WETI guess I have a soft-spot for weird, short-lived magazines.  I’ve talked about how much I love RAW here before, and now I’ve just read Leonard Koren’s book Making WET: The Magazine of Gourmet Bathing about, well, making WET: The Magazine of Gourmet Bathing.  That was probably pretty obvious. Unlike RAW, though, I’ve never seen a copy of WET — but I was hipped to it when MetaFilter ran an incredibly interesting piece on it.  Once I read the articles linked, I knew I had to have this book.

I wasn’t disappointed.

Looking back, RAW and WET have a lot in common, aside from all-caps three-letter-adjective names. Both had Gary Panter as a frequent

contributor, sure, but they also shared an aesthetic, one RAW applied to comics and design that WET applied to photography and prose.  The piece in Making WET reprinted from the November/December ‘79 issue “Concerning the Metaphysical Nature of Cigarettes” reminds me of some of the text pieces run in RAW (but without Francoise Mouly’s collage design) — it’s a very high-brow satirical piece about the then-new trend of naming cigarette brands after obscure concepts like “Merit”, “Fact” or “True”, rather than the “iconographic” names like Winston or Salem which “depended on [television advertising] to give full definition to their images”.  Sharon Hennessey, the author, then riffs on smoking as a philosophical exercise with personal philosophies like deconstructionism or realism determining which brand was smoked, and rather the idea that holding a certain philosophy compelled one to smoke.

Language_pigs_cover

If there’s a flaw in Making WET, it’s that there are few of these articles reprinted — only a small handful made it – a piece defining “Gourmet Bathing”, an interview with a WET cover model (a dog), and a long Matt Groening strip reviewing soaps.  What does make up for this though is the gorgeous reproductions of covers and interior photographs and art, along side Koren’s essay about the rise and fall of the magazine, from everything including raising financing, to getting ads and promoting WET.  I’m not sure if the techniques still would hold 30 years later — but reading Making WET makes me want to try.

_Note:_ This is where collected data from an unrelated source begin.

Simulation summary

We ran r²SCANh on In2TeO6 (P321) and found that its volume per atom is 12.2 A^3/atom.

When Tb3Co7Be2 (R-3m) is calculated with r2SCAN meta-GGA, the volume per atom is 14.0 A^3/atom.

We ran r2SCAN meta-GGA on ZrSn2O6 (P-31m) and found that its volume per atom is 12.2 A^3/atom.

As measured, Co(SCN)2 (C2/m) has a volume of 16.55 Å³/atom (2 K, diffraction). When Co(SCN)2 (C2/m) is calculated with r2SCAN meta-GGA, the volume per atom is 17.0 A^3/atom.

We ran HSE06 hybrid DFT on Hf3SnO8 (P1) and found that its volume per atom is 11.6 A^3/atom.

We ran r2SCAN meta-GGA on Sr2CuN2 (I4/mmm) and found that its volume per atom is 18.3 A^3/atom.

We ran r2SCAN meta-GGA on La6In11NbO28 (C2) and found that its volume per atom is 15.1 A^3/atom.

We ran OFR2 on Os2Be2Al (P4/mbm) and found that its volume per atom is 11.0 A^3/atom.

When La6In2O (Fm-3m) is calculated with DFT (PBEsol), the volume per atom is 28.3 A^3/atom.

We ran r²SCAN+rVV10 on BeP2 (C2/c) and found that its volume per atom is 15.7 A^3/atom.

When Ca2BiMnO6 (P21/c) is calculated with r2SCAN meta-GGA, the volume per atom is 12.2 A^3/atom.

We ran r2SCAN meta-GGA on Sr3PdP4 (Immm) and found that its volume per atom is 24.6 A^3/atom.

When Ta4W3Ru (Pmmm) is calculated with r2SCAN meta-GGA, the volume per atom is 16.5 A^3/atom.

We ran r²SCAN+rVV10 on ordered GaSb0.875As0.125 (F-43m) and found that its volume per atom is 27.7 A^3/atom.

We ran r2SCAN meta-GGA on changchengite (BiIrS) and found that its volume per atom is 19.7 A^3/atom.

We ran r2SCAN meta-GGA on Sm3CuSi2 (Pnma) and found that its volume per atom is 23.5 A^3/atom.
1. orthorhombic Al2As6In5P in Imm2, #44, neutral arsenic interstitial, 28-atom host supercell, chemical potentials taken from the elemental phases: r2SCAN formation energy 3.06 eV
2. hexagonal N5Ta4V in P-6m2, #187, neutral oxygen interstitial, 40-atom host supercell, chemical potentials taken from the elemental phases: PBEsol formation energy 4.56 eV
3. triclinic PtSe8Sn2Ti in P1, #1, neutral titanium-on-tin antisite (site 1 of 2), 24-atom host supercell, chemical potentials taken from the elemental phases: GAM (remark: doubtful: it includes the strain energy of another functional's geometry) formation energy -0.85 eV
4. monoclinic Se5TeZn6 in Cm, #8, neutral zinc vacancy (site 5 of 6), 36-atom host supercell, chemical potentials taken from the elemental phases: r2SCAN formation energy 3.36 eV
5. monoclinic C4Nb3Ta5 in Cm, #8, neutral carbon vacancy (next to 3 Nb and 3 Ta), 36-atom host supercell, chemical potentials taken from the elemental phases: PBEsol formation energy 3.10 eV
6. tetragonal CuIr4La2Si3 in P-4m2, #115, neutral silicon vacancy (4-fold site), 30-atom host supercell, chemical potentials taken from the elemental phases: r2SCAN formation energy 2.26 eV
7. tetragonal Hf2RuZn in P4/mmm, #123, neutral ruthenium vacancy, 32-atom host supercell, chemical potentials taken from the elemental phases: r2SCAN formation energy 2.35 eV
8. tetragonal Al3Co2Ru in P4/mmm, #123, neutral ruthenium vacancy, 24-atom host supercell, chemical potentials taken from the elemental phases: r2SCAN formation energy 1.42 eV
Calculations on rock-salt zirconium(IV) carbide (uniaxially strained by -1% along [111]) with GGA-PBEsol yield a lowest optical-branch frequency at the BZ center (negative for an imaginary mode) of 439.4 cm-1.

Calculations on intermetallic TiPtHg (P4/nmm) with HSE yield a lowest optical-branch frequency at the BZ center (negative for an imaginary mode) of 46.43 cm-1.

Calculations on barium silver gold arsenide (Ba2AgAuAs2) (P-6m2) with SevenNet-0 (machine-learned potential) yield a lowest optical-branch frequency at the BZ center (negative for an imaginary mode) of 44.36 cm-1.

Calculations on Cd3PbTeSSe2 (Cm) with MACE-MPA-0 (machine-learned potential) yield a lowest optical-branch frequency at the BZ center (negative for an imaginary mode) of 36.04 cm-1.

Calculations on intermetallic BaNi2Cu3 (P6/mmm) with GGA-PBEsol yield a lowest optical-branch frequency at the BZ center (negative for an imaginary mode) of 83.66 cm-1, a phonon-limited in-plane resistivity ρab at 300 K of 19.37 μΩ cm, a phonon-induced electrical resistivity in the c direction at 300 K of 17.32 μΩ cm, an electron-phonon mass enhancement parameter λ of 0.261 and an average distance an electron travels between collisions at 300 K of 8.832 nm.

Calculations on SnB2TiSe6 (R-3) with r²SCAN yield a lowest optical-branch frequency at the BZ center (negative for an imaginary mode) of 32.90 cm-1.

Calculations on intermetallic Sr2Bi3 (Immm) with PET-OMat-S (machine-learned potential) yield a lowest optical-branch frequency at the BZ center (negative for an imaginary mode) of 34.01 cm-1.

Calculations on hafnium tantalum niobium carbide (Hf2Ta3NbC6) (P-3m1) with GGA-PBEsol yield a lowest optical-branch frequency at the BZ center (negative for an imaginary mode) of 81.93 cm-1, a phonon-limited in-plane resistivity ρab at 300 K of 22.37 μΩ cm, a phonon-induced electrical resistivity in the c direction at 300 K of 22.63 μΩ cm, an electron-phonon mass enhancement parameter λ of 0.574 and an average distance an electron travels between collisions at 300 K of 5.792 nm.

Part of the great thing about Making WET is how much it does make me (I was going to say “the reader” here, but I think I might just be weird) want to create a magazine themselves from the ground up.  Doing layout, doing graphic design, commissioning articles, all that fun stuff.  I mean, that’s kinda what Kittysneezes IS — an attempt at an online magazine, but, well, that’s different in feel.  Design is more locked in — and, well, there’s just something about having a PHYSICAL magazine to look at.  Online, it’s more about pure content — sure, there’s something to be said for design online, but it’s more difficult to drastically change the design from article to article.  Once you dial in the design for the site, it tends to make all the content look the same.  And, of course, it’s very important to have a GOOD design — and trust me, I’ve seen some terribly designed websites in my day (and made a few, too), but… web design is very different than print design, and a bit more rigid.  Of course, print media becomes a dodgier and dodgier proposition by the minute, which makes me sad — and makes me wonder.  I’ve often wondered what the RAW or WET of today is…. but I also wonder if there even IS one… or COULD be.  Has that ship sailed?  I hope not.

Anyway, that’s a bit of a digression for a book review — but if you take away anything, it should be that you really should read Making WET.  And maybe start your own magazine.  Or help me start my own magazine.  Something like that, anyway.